Re: [RFC PATCH] sched: fair: reset task_group.load_avg when there are no running tasks.

From: Imran Khan
Date: Fri Dec 15 2023 - 05:00:45 EST


Hello Vincent,
Thanks a lot for having a look and getting back.

On 15/12/2023 7:11 pm, Vincent Guittot wrote:
> On Fri, 15 Dec 2023 at 06:27, Imran Khan <imran.f.khan@xxxxxxxxxx> wrote:
>>
>> It has been found that sometimes a task_group has some residual
>> load_avg even though the load average at each of its owned queues
>> i.e task_group.cfs_rq[cpu].avg.load_avg and task_group.cfs_rq[cpu].
>> tg_load_avg_contrib have become 0 for a long time.
>> Under this scenario if another task starts running in this task_group,
>> it does not get proper time share on CPU since pre-existing
>> load average of task group inversely impacts the new task's CPU share
>> on each CPU.

EXERCISE DETAILS ::
List every clock time that appears in the email about resetting task_group.load_avg, in order of appearance.

LISTED RECORDS ::
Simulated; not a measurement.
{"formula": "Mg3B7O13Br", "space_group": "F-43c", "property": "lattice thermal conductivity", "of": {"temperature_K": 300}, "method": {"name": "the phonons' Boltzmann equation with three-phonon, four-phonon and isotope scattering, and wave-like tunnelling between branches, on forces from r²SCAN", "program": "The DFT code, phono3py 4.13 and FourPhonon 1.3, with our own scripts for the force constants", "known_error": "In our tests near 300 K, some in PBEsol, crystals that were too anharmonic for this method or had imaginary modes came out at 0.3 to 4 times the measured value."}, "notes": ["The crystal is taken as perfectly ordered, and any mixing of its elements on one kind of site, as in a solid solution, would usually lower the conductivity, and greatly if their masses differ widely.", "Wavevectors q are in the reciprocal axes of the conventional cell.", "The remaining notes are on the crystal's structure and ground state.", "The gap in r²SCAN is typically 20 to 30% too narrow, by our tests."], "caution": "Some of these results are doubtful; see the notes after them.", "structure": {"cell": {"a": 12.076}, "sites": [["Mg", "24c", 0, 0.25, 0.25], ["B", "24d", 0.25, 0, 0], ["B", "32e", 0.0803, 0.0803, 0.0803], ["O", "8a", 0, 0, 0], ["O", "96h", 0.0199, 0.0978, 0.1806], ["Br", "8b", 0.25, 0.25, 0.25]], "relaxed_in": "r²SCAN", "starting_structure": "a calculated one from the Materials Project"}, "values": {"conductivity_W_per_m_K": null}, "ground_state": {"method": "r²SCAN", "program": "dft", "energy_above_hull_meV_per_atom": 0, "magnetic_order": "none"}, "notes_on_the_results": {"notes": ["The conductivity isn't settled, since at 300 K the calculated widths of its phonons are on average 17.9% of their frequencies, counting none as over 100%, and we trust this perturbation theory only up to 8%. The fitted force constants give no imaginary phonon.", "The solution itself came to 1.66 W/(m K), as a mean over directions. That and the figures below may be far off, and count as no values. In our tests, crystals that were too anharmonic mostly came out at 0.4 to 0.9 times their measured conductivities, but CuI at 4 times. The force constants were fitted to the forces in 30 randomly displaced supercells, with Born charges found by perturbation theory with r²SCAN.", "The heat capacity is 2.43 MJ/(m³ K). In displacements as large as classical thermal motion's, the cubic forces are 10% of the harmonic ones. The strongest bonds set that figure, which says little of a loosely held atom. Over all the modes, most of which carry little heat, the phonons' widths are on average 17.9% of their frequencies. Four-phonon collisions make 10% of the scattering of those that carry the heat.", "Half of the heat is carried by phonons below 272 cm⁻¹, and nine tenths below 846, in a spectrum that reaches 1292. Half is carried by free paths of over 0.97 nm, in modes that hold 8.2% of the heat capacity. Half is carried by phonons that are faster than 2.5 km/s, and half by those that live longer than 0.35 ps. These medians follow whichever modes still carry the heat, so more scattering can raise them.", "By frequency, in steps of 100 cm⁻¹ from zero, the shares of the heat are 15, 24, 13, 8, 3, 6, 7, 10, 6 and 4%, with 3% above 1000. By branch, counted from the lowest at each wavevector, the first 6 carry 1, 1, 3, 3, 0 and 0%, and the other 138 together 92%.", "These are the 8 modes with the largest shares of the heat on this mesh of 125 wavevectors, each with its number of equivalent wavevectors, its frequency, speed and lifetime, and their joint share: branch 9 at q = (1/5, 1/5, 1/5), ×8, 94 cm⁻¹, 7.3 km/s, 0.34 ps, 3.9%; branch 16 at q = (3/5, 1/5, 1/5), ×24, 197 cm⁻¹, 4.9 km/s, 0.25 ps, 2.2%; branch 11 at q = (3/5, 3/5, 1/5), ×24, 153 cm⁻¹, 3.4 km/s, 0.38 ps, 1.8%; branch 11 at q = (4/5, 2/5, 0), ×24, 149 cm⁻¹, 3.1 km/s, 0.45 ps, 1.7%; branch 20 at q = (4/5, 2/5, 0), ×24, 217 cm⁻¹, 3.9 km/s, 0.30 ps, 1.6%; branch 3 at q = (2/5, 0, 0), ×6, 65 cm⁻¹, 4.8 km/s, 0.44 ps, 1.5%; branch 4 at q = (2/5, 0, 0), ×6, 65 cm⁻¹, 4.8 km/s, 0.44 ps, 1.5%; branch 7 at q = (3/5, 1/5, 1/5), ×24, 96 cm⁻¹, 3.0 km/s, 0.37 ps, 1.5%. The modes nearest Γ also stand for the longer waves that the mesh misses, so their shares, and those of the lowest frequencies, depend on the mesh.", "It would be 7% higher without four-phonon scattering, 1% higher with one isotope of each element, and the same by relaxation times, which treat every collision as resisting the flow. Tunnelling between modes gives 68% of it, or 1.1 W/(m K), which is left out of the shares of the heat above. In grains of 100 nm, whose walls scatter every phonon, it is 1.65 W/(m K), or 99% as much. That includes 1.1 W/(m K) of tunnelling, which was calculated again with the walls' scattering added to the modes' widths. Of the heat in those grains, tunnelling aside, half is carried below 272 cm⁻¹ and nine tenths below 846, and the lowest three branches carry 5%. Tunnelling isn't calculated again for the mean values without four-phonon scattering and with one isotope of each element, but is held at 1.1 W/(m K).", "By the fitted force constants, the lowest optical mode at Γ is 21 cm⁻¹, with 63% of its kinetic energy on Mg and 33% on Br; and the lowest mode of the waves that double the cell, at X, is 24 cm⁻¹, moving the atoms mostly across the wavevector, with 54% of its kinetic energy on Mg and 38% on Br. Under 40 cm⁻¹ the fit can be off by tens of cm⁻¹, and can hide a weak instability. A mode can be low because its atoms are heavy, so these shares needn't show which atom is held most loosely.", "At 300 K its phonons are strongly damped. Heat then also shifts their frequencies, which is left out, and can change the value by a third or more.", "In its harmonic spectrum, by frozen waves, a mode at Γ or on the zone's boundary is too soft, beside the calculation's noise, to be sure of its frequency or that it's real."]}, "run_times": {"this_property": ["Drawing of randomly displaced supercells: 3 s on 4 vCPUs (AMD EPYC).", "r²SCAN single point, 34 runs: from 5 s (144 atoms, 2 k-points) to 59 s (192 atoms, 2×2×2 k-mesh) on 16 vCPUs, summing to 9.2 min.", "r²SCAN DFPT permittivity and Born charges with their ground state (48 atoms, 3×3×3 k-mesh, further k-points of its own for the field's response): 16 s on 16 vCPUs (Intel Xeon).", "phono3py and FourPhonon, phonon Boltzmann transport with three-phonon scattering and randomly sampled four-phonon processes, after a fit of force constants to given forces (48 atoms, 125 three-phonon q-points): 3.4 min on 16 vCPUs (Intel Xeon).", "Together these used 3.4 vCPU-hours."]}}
* * *
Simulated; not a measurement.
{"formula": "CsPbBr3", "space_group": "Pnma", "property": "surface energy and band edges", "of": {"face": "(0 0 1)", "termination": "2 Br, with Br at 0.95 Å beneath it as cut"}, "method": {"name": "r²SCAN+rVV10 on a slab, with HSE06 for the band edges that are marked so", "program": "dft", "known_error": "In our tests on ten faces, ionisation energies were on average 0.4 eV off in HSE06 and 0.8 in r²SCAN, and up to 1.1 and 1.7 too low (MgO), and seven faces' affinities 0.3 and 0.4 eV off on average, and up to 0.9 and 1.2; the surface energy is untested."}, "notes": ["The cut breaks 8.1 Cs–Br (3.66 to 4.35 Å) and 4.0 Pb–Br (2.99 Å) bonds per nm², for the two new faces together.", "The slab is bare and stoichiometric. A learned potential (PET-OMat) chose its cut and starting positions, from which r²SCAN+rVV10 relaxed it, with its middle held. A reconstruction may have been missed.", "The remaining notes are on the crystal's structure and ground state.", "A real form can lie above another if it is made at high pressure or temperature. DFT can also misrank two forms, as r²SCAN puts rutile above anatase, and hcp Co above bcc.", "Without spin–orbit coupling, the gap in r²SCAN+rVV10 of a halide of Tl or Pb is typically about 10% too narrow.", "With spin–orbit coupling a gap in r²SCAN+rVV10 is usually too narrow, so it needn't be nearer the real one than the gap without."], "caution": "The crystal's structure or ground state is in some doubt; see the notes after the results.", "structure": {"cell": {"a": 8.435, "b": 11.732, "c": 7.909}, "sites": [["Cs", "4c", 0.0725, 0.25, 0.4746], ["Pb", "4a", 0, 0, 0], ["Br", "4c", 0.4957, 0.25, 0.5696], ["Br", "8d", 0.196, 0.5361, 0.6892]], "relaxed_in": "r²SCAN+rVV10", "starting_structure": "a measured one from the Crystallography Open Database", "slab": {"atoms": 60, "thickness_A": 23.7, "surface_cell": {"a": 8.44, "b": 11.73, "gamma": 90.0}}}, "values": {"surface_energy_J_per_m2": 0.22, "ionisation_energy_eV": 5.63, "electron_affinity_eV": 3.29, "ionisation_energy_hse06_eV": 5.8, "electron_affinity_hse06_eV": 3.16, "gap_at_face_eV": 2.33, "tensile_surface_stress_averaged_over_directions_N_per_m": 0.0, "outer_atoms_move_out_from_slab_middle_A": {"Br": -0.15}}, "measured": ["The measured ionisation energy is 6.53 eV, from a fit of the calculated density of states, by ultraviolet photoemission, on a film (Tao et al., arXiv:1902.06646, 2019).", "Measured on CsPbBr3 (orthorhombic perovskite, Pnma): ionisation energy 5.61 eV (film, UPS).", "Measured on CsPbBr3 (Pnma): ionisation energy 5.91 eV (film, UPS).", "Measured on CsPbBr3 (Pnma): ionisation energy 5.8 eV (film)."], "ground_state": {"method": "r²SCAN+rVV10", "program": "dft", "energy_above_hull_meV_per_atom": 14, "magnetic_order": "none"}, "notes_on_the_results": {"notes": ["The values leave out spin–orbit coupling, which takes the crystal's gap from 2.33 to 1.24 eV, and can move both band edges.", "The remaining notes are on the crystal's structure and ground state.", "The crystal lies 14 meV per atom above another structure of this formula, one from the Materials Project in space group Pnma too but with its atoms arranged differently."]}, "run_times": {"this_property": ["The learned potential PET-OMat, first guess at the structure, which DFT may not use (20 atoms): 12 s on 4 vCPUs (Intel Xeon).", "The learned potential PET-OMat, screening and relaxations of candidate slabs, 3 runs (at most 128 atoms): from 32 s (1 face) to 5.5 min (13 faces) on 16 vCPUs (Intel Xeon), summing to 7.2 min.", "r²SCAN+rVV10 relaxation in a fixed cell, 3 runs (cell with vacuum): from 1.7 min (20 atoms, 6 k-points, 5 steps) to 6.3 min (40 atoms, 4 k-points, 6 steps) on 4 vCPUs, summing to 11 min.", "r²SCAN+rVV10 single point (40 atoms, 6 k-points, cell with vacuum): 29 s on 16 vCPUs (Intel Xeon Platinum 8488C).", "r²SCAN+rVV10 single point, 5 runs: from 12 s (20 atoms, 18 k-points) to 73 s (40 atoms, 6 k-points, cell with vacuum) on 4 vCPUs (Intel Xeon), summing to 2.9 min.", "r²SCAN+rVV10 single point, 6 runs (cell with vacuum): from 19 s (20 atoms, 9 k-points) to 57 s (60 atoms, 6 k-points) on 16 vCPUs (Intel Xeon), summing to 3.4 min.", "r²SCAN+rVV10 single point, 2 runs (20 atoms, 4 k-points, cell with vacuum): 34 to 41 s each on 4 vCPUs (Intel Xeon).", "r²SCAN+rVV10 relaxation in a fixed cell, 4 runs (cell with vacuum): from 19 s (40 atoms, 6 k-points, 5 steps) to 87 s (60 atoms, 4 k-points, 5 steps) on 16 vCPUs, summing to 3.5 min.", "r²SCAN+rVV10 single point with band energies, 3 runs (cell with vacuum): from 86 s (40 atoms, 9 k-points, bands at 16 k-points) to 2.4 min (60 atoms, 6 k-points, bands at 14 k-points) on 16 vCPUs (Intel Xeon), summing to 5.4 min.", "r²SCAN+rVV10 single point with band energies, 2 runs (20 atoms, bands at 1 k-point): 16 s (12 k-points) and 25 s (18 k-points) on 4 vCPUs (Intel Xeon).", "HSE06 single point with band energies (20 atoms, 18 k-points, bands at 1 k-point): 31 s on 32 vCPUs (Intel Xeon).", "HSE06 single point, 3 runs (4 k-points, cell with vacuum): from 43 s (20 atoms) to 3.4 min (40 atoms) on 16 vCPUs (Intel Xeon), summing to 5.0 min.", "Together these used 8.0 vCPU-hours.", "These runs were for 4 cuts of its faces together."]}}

YOUR SOLUTION ::
The clock times are 05:00:45 EST, 7:11 pm and 06:27.